Davidson & Kawatsura Informational [Page 14] RFC 2802 Digital Signatures for IOTP April 2000

 Attributes Description
 issuer: Name of the issuing certification authority.  See [RFC 2253]
 for RECOMMENDED syntax.
 number: Issuer-specific certificate identification.

4.5 Common Components

4.5.1 Value

 A value contains the "raw" data of a signature or digest algorithm,
 usually in a base-64 encoded form. See [RFC 2045] for algorithm used
 to base-64 encode data.
 <!ELEMENT Value ( #PCDATA ) >
 <!ATTLIST Value
         ID                 ID            #IMPLIED
         encoding      (base64|none)     'base64'
 >
 Content Description
 PCDATA:  Content value after adequate encoding.
 Attributes Description
 encoding:  This attribute specifies the decoding scheme to be
 employed for recovering the original byte stream from the content of
 the element. This document recognizes the following two schemes:
 none: the content has not been subject to any particular encoding.
 This does not preclude however the use of native XML encoding such as
 CDATA section or XML escaping.
 base64: The content has been encoded by means of the base64 encoding
 scheme.

4.5.2 Locator

 The Locator element consists of simple XML link [XLink].  This
 element allows unambiguous reference to a resource or fragment of a
 resource.
 <!ELEMENT Locator EMPTY>
 <!ATTLIST Locator
         xml:link         CDATA        #FIXED         'simple'
         href             CDATA        #REQUIRED >

Davidson & Kawatsura Informational [Page 15] RFC 2802 Digital Signatures for IOTP April 2000

 Attributes Description
 xml:link: Required XML link attribute that specifies the nature of
 the link (simple in this case).
 href: Locator value that may contains either a URI [RFC 2396], a
 fragment identifier, or both.

5. Supported Algorithms

 The IOTP specification 1.0 requires the implementation of the DSA,
 DOM-HASH, SHA1, HMAC algorithms. Implementation of RSA is also
 recommended.

5.1 Digest Algorithms

 This specification contemplates two types of digest algorithms, both
 of which provide a digest string as a result:
 Surface string digest algorithms
 These algorithms do not have any particular knowledge about the
 content being digested and operate on the raw content value. Any
 changes in the surface string of a given content affect directly the
 value of the digest being produced.
 Canonical digest algorithms
 These algorithms have been tailored for a particular content type and
 produce a digest value that depends upon the core semantics of such
 content. Changes limited to the surface string of a given content do
 not affect the value of the digest being produced unless they affect
 the core semantic.

5.1.1 SHA1

 Surface string digest algorithm designed by NIST and NSA for use with
 the Digital Signature Standard. This algorithm produces a 160-bit
 hash value. This algorithm is documented in NIST FIPS Publication
 180-1 [SHA1].
 This algorithm does not require any parameter.
 The SHA1 URN used for this specification is "urn:nist-gov:sha1".

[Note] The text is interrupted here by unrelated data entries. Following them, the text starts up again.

Computed values

Cu_Fe (16-fold site) in HfFe5 [#216] (sublattice concentration 1/20) was studied in DFT-HSE06 (remark: doubtful: it includes the strain energy of another functional's geometry), where its substitution energy equals 1.5 eV.

Within DFT-r2SCAN, Au_Ti in anatase (TiO2) (sublattice concentration 1/10) is found to have a substitution energy of 11.9 eV.

Within vdW-DF2, Ge_Si in Pd2Si [#129] (sublattice concentration 1/8) (remark: doubtful: it includes the strain energy of another functional's geometry) is found to have a substitution energy of 0.4 eV.

Au_Zn in AgZn2InTe4 [#121] (sublattice concentration 1/8) was studied in r2SCAN+SOC (remark: doubtful: it includes the strain energy of another functional's geometry), where its substitution energy equals 1.3 eV.

Bi_Te in Cu4TiTe4 [#121] (sublattice concentration 1/16) was studied in r2SCAN+rVV10, where its substitution energy equals 1.7 eV.

Within DFT-HSE06, Pb_Cu in KCuS [#62] (sublattice concentration 1/8) is found to have a substitution energy of 1.4 eV.

Li_Mn in MnFeCo2Ni4 [#115] (sublattice concentration 1/4) was studied in r2SCAN+rVV10, where its substitution energy equals 1.2 eV.

Te_S (site 1 of 7) in ordered Hf0.75Zr0.25S1.75Se0.25 [#156] (sublattice concentration 1/28) was studied in PET-OMat-S+D3(BJ) (machine-learned potential), where its substitution energy equals 1.4 eV.

Ag_Au (site 3 of 3) in ordered SrAu2Ga1.5Al0.5 [#21] (sublattice concentration 1/12) was studied in DFT-r2SCAN, where its substitution energy equals 1.1 eV.

Within optPBE-vdW, Se_S (site 1 of 3) in ordered GeSb2S1.5Te2.5 [#8] (sublattice concentration 1/9) (remark: doubtful: it includes the strain energy of another functional's geometry) is found to have a substitution energy of 0.2 eV.

Within MS0, Ir_Co in MgTaRuCo [#216] (sublattice concentration 1/8) (remark: doubtful: it includes the strain energy of another functional's geometry) is found to have a substitution energy of -1.0 eV.

S_N in V3PdN [#166] (sublattice concentration 1/7) was studied in mBEEF (remark: doubtful: it includes the strain energy of another functional's geometry), where its substitution energy equals 3.4 eV.

As substituting for Te in Pd7SnP2Te2 [I4/mmm] (1 in 4) was studied in AM05 (remark: doubtful: it includes the strain energy of another functional's geometry), where its substitution energy equals 0.6 eV.

Within DFT-HSE06, As_Sn (site 3 of 3) in AuCuSn2 [#2] (sublattice concentration 1/12) is found to have a substitution energy of 0.5 eV.

Te_Zn in ZnGeO3 ilmenite (sublattice concentration 1/8) was studied in DFT-HSE06, where its substitution energy equals 6.2 eV.

Ga_Ge (site 2 of 2) in HfGe3O8 [#12] (sublattice concentration 1/9) was studied in DFT-r2SCAN, where its substitution energy equals 1.1 eV.

Within DFT-r2SCAN, Zn substituting for Si in TiSi2 [P3212] (1 in 18) is found to have a substitution energy of 1.3 eV.

Br_Te (site 3 of 3) in Au2GaTe3 [#9] (sublattice concentration 1/18) was studied in MACE-MPA-0 (machine-learned potential), where its substitution energy equals -0.7 eV.

Cu_Sc in rocksalt ScS (sublattice concentration 1/16) was studied in DFT-r2SCAN (remark: doubtful), where its substitution energy equals 2.7 eV.

Within PET-OMAD-S (machine-learned potential), Te_Se (site 3 of 3) in TiMo3S5Se3 [#156] (sublattice concentration 1/9) (remark: doubtful: it includes the strain energy of another functional's geometry) is found to have a substitution energy of 0.8 eV.

Within DFT-HSE06, Ga_Ni in CrB-type NiB (sublattice concentration 1/12) (remark: doubtful: it includes the strain energy of another functional's geometry) is found to have a substitution energy of 2.7 eV.

Within r2SCAN+SOC, Zr_Ta in Cr2Ta2C3 [#2] (sublattice concentration 1/10) (remark: doubtful: it includes the strain energy of another functional's geometry) is found to have a substitution energy of -0.6 eV.

Mo_Al in double perovskite Sr2AlTaO6 [#225] (sublattice concentration 1/4) was studied in DFT-HSE06 (remark: doubtful: it includes the strain energy of another functional's geometry), where its substitution energy equals 4.2 eV.

Mo_Ta in Ta2Si [#140] (sublattice concentration 1/16) was studied in optB88-vdW (remark: doubtful: it includes the strain energy of another functional's geometry), where its substitution energy equals 0.4 eV.

Within DFT-r2SCAN, Ga substituting for Zn in Ra2ZnTeO6 [Fm-3m] (1 in 4) is found to have a substitution energy of 0.1 eV.

Within DFT-r2SCAN, H substituting for O in Zr3O [P6322] (1 in 6) is found to have a substitution energy of 5.5 eV.

Ti_Y in YZn6Ga2 [#123] (sublattice concentration 1/4) was studied in DFT-PBEsol, where its substitution energy equals 2.0 eV.

Cr_Mo in Ti2MoSi2 [#127] (sublattice concentration 1/6) was studied in DFT-r2SCAN, where its substitution energy equals 0.9 eV.

V substituting for Ti in HfTiSe3Te [P21/m] (1 in 4) was studied in rVV10, where its substitution energy equals 1.6 eV.

Pd_Al in fluorite-type PtAl2 (sublattice concentration 1/16) was studied in optPBE-vdW (remark: doubtful: it includes the strain energy of another functional's geometry), where its substitution energy equals 1.0 eV.

Within PET-MAD-S 1.6 (machine-learned potential), Hg substituting for Au in K2AuP [Cmcm] (1 in 8) is found to have a substitution energy of 0.8 eV.

Te_S in 2H-SnS2 (sublattice concentration 1/18) was studied in r2SCAN+D3(BJ), where its substitution energy equals 1.0 eV.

Davidson & Kawatsura Informational [Page 16] RFC 2802 Digital Signatures for IOTP April 2000

5.1.2 DOM-HASH

 XML canonical digest algorithm proposed by IBM Tokyo Research
 Laboratory. This algorithm operates on the DOM representation of the
 document and provides an unambiguous means for recursive computation
 of the hash value of the nodes that constitute the DOM tree [RFC
 2803]. This algorithm has many applications such as computation of
 digital signature and synchronization of DOM trees. However, because
 the hash value of an element is computed from the hash values of the
 inner elements, this algorithm is better adapted to small documents
 that do not require one-pass processing.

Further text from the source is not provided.